Baker Street Irregulars: The Game is Afoot, multiple authors, released 24 April, 2018, published by Diversion Books, 270 pages. This collection of thirteen new variations on the Holmes canon offers a range of experiences with varied settings and protagonists. The short story format makes this title particularly enjoyable for the summer reader who faces multiple distractions or responsibilities. Pick it up, read a story, put it down, repeat. This title will prove an excellent companion during the spare moments one finds for indulging in a read.
Edgar Allen Poe and the Jewel of Peru: A Poe and Dupin Mystery, by Karen Lee Stewart, released 8 May, 2018, published by Pegasus Books, 352 pages. This is the second title in an interesting series that pairs Poe with his fictional (though in the world of this novel very real) detective C. Aguste Dupin. Set in the final quarter of the 19th Century, this novel touches on topics ranging from anti-immigrant tensions to ornithomancy to exploration of Peru. The plotting is complex, which leaves the mystery a mystery until the end.

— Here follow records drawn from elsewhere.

DFT results

| Formula | Space group | System | Theory | ⟨d(B–Si)⟩ (defect B, 3 neighbors, 64-site cell, 1 k-point) [angstrom] | Total spin moment m_spin [Bohr magnetons] |
|---|---|---|---|---|---|
| diamond cubic Si | Fd-3m | B on Si's site next to Te on Si's site, charge +1, C3v symmetry | DFT-r2SCAN | 2.086 | 0 |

RbAgLa2Se4 [R-3m] was studied in r2SCAN+rVV10, where its formation energy from the elements equals -1.77 eV per atom. Within r2SCAN meta-GGA, FeGe₅La₂Mn₂ [#99] is found to have a formation energy from the elements of -0.47 eV per atom. Within r2SCAN meta-GGA, AlMg₃Yb₄ [#229] is found to have a K0 of 35 GPa. BF₂LiO [#33] was studied in DFT (PBE), where its formation energy from the elements equals -2.74 eV per atom. NiMnO2 [R-3m] was studied in r2SCAN+rVV10, where its highest magnetic moment on any atom equals 4.11 μB, its μ0M equals 0.00 T and its lowest energy among non-FM spin configurations, referenced to FM equals -134 meV per magnetic atom. Within DD-RSH-CAM with spin-orbit coupling, defect chalcopyrite mercury gallium telluride is found to have a calculated excess of the smallest direct bandgap over the fundamental bandgap at the DD-RSH-CAM level of 0.00 eV. Within r2SCAN meta-GGA, KAl(CO3)2 [R-3m] (no spin) is found to have a modulus of elasticity in shear of 39 GPa and an E of 100 GPa. Li3Fe2O5 [C2/m] was studied in r2SCAN meta-GGA, where its calculated band gap Eg equals 0.55 eV. Within r2SCAN+rVV10, Co2(PO4)F [I41/amd] is found to have a calculated band gap Eg of 1.27 eV. copper(II) tetracyanonickelate [#63] was studied in r2SCAN+rVV10, where its formation energy from the elements equals 0.38 eV per atom. Within r2SCAN meta-GGA, Co₂Mn₂RhSb [#164] is found to have a formation energy from the elements of -0.26 eV per atom. Within r2SCAN+rVV10, Cs2TlGdTe4 [I-42m] (remark: the magnetic order is undecided) is found to have a highest magnetic moment on any atom of 7.06 μB, a μ0M of 0.25 T and a lowest energy among non-FM spin configurations, referenced to FM of 0.0 meV per magnetic atom. Within r2SCAN+U, perovskite rubidium trifluoromanganate [#221] is found to have a D_calc of 4.29 g/cm3 and an energy relative to the most stable decomposition products of -26 meV/atom. In the lab, RbMnF3 (Pm-3m) shows a density of 4.317 g/cm³ (cubic perovskite, 300 K, X-ray density). PRuTh [#194] was studied in DFT (PBEsol), where its magnetic moment equals 0.00 μB/atom. Bi₂Te₄Zn [#156] was studied in r2SCAN+rVV10, where its atomic volume equals 33.2 Å3/atom. LiH4BO4 [I-4] was studied in r2SCAN+rVV10, where its atomic volume equals 7.9 Å3/atom. Experimentally, LiH4BO4 (Pbca) has a volume of 7.76 Å³/atom (120 K, diffraction). HfLuO₆Ta [#15] was studied in DFT (PBE), where its calculated band gap Eg equals 2.97 eV. PTe₂Ti₂ [#166] was studied in r2SCAN+D4, where its calculated band gap Eg equals 0.00 eV. When it is measured, the band gap is 0 eV (rhombohedral tetradymite type, metallic, no gap). Within HSEsol, K₂LiP₂Sc [#72] is found to have an atomic volume of 24.8 Å3/atom. ZnGeTe2 [Pnma] was studied in HSE06 hybrid DFT, where its calculated minimum direct energy gap equals 1.91 eV. S₄Th₂Y [#123] was studied in r2SCAN meta-GGA, where its K0 equals 99 GPa. Hg₃O₈Re₂ [#2] (without spin polarization) was studied in r2SCAN+rVV10, where its atomic volume equals 16.7 Å3/atom. CClW [#59] was studied in r2SCAN+rVV10, where its D_calc equals 7.65 g/cm3, its energy relative to the most stable decomposition products equals 380 meV/atom, its cohesive energy Ec equals 6.00 eV per atom and its electronic density of states at the Fermi level N(EF) equals 0.33 per eV per atom. Within r2SCAN meta-GGA, Al₃Hf₂NbV₃ [#166] is found to have a formation energy from the elements of -0.28 eV per atom. B₆Cr₂Gd [#71] was studied in r2SCAN meta-GGA, where its magnetic moment equals 0.66 μB/atom. Within HSE06 hybrid DFT, BCCaF₅O₂ [#20] is found to have a calculated band gap Eg of 7.07 eV. Sb2O3 [Iba2] was studied in r2SCAN meta-GGA, where its formation energy from the elements equals -1.38 eV per atom. As measured, Sb4O6 (cubic, Fd-3m) has a formation enthalpy of -1440.6 kJ/mol (298 K). Within r2SCAN, harmonic, RaIn2Po4 [I422] is found to have a minimum optical phonon frequency at q = 0 (r2SCAN, imaginary given as negative) of 17 cm^-1, an ω_max(Γ) (r2SCAN, no LO-TO splitting) of 164 cm^-1, a r2SCAN minimum phonon frequency ω_min over cell-doubling modes (< 0 if imaginary) of 19 cm^-1, a phonon ω_min (r2SCAN, negative if imaginary, else 0) of 0 cm^-1, a max. phonon freq. (r2SCAN) of 167 cm^-1 and a centre of gravity of the r²SCAN vibrational density of states of 76 cm^-1. LaLu3S6 [P21/m] was studied in r2SCAN meta-GGA, where its formation energy from the elements equals -2.39 eV per atom. Within HSE06 hybrid DFT, AgF3 [R-3c] is found to have an atomic volume of 15.3 Å3/atom. CrKMnSe₂ [#131] was studied in r2SCAN meta-GGA, where its D_calc equals 4.24 g/cm3, its energy relative to the most stable decomposition products equals 32 meV/atom and its cohesive energy Ec equals 3.51 eV per atom. AsLiSr [#62] was studied in r2SCAN+rVV10, where its atomic volume equals 22.9 Å3/atom. In experiments on it, the volume is 23.13 Å³/atom (295 K, diffraction).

DFT-PBEsol gives Mg3MnO4 in Cmmm (remark: not the ground state) an enthalpy of formation of -2.36 eV per atom.

DFT-PBEsol predicts that In2Ga3As4Sb in R3m has an enthalpy of formation of -0.20 eV per atom.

The Tin God: A Victorian Police Procedural, by Chris Nickson, released 1 July, 2018, published by Severn House, 224 pages. I’ve been a fan of the Tom Harper series from the get-go. This series offers a historical version of the police procedural mystery, detailing law enforcement practices from that late 19th Century. Harper, the central character, has an interesting back story and is dealing with progressive hearing loss that he fears will threaten his career. His wife is a successful business woman running for a post as a Poor Law Guardian. The female candidates for this position have been receiving threatening letters warning them that their place is in the home, not the public sphere. These letters are followed by a fatal bombing at the site of a campaign meeting. The story moves back and forth between the investigation of the threats and murder and the election battle Harper’s wife is fighting.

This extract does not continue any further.